While the central bank has been very careful in telegraphing its intent to maintain a tight monetary policy stance until it sees a more “convincing” decline inflation, the government has been leaning on lenders, pressuring them to keep a lid on rates before municipal elections in March.
Compounded by the lack of demand for credit and a muted competition for deposits between the banks, the average rate on a lira deposit account has dropped by more than 600 basis points from a high in September to 21.1 percent. Headline inflation as of January was running at 20.35 percent.
While inflation has cooled from a 15-year high of 25.2 percent in October there’s growing concern that some of the measures the government is taking to tackle the problem are only temporary solutions designed to massage the headline numbers rather than deal with the root cause. That’s adding to the list of reasons that Turks are ditching their currency.

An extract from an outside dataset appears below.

According to PBEsol+D3(BJ), AgCu2I4 (P-42m, #111) (+2% biaxial strain in the (110) plane, other dimensions held) has a mean density of states in a window of roughly ±0.2 eV centred on EF of 0.884 states/eV per atom.
According to GGA-PBEsol, IrCu7 (P4/mmm, #123) (+3.6% shear strain between [100] and [001]) has a mean density of states in a window of roughly ±0.2 eV centred on EF of 0.468 states/eV per atom, an energy difference ΔE with respect to the unstrained lattice of 4.787 meV atom⁻¹ and a τ_shear of 3.612 GPa.
According to r²SCAN-L, Sc3RuGa2Zn3 (P-62m, #189) has a mean density of states in a window of roughly ±0.2 eV centred on EF of 0.921 states/eV per atom.
According to HSE06, Ir2Co3PtAl2 (Pmmm, #47) (+0.5% biaxial strain in the (001) plane) has a mean density of states in a window of roughly ±0.2 eV centred on EF of 0.253 states/eV per atom, a near-EF spin polarization of -26.80 % and a max. atomic spin moment ms of 2.147 Bohr magnetons.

Over the past few months, authorities have resorted to fining food wholesalers for “exorbitant” price increases, according to Trade Minister Ruhsar Pekcan. The government has set up stations in Turkey’s largest cities to squeeze out middlemen by purchasing vegetables directly from farmers and selling them at cut-rate prices, which is said to be easing pressure on inflation for February.
“I’m under the impression that nobody domestically really believes the current state of things is going to last for very long,” said Cristian Maggio, the head of emerging-market research at TD Securities in London. “While there’s no sense of imminence, building an FX buffer at a time of relative quiet in the market may be a better strategy than being forced to act when things are going down the drain.”